- **TASK ITEM**: Every line of the data that includes "OMAD" should be copied out.

- **INPUT MATERIAL**:
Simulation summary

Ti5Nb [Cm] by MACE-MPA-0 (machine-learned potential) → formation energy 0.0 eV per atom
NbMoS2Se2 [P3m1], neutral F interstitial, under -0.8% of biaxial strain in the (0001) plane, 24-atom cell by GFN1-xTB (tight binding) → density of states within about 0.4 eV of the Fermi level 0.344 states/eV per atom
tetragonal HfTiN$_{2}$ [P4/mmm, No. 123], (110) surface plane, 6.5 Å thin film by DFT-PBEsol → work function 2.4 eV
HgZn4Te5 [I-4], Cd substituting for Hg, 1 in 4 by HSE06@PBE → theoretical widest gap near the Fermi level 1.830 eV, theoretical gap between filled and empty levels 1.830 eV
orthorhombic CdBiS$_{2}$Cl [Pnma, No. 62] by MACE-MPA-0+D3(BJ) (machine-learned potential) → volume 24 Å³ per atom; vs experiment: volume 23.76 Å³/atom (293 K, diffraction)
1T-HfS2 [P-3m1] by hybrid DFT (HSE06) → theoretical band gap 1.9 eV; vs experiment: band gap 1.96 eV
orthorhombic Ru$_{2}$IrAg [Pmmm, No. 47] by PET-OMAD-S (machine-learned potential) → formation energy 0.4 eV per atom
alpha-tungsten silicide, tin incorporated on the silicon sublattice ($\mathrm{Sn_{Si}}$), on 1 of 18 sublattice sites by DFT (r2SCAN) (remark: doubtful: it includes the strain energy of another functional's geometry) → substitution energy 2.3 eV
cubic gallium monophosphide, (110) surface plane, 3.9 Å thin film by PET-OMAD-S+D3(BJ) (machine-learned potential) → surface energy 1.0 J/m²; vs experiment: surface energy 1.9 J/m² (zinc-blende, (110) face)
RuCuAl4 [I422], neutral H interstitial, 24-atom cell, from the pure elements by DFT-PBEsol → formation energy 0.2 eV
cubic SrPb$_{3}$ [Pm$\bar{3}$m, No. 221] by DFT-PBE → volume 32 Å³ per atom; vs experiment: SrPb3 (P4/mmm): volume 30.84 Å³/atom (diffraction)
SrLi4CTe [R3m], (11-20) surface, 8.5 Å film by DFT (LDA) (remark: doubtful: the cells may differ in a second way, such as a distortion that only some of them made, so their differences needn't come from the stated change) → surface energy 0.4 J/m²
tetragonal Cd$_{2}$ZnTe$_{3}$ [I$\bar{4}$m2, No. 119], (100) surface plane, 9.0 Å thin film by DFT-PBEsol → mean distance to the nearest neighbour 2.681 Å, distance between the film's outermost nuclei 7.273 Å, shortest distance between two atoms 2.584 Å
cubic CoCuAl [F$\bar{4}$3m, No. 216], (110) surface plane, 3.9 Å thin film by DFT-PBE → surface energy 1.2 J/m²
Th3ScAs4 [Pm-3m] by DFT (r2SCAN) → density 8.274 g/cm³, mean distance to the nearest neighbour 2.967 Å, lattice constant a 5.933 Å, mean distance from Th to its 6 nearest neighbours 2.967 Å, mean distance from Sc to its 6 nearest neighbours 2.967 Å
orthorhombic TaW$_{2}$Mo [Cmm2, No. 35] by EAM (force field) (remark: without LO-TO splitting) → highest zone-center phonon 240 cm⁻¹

- **ANSWER SPACE**:
orthorhombic Ru$_{2}$IrAg [Pmmm, No. 47] by PET-OMAD-S (machine-learned potential) → formation energy 0.4 eV per atom
cubic gallium monophosphide, (110) surface plane, 3.9 Å thin film by PET-OMAD-S+D3(BJ) (machine-learned potential) → surface energy 1.0 J/m²; vs experiment: surface energy 1.9 J/m² (zinc-blende, (110) face)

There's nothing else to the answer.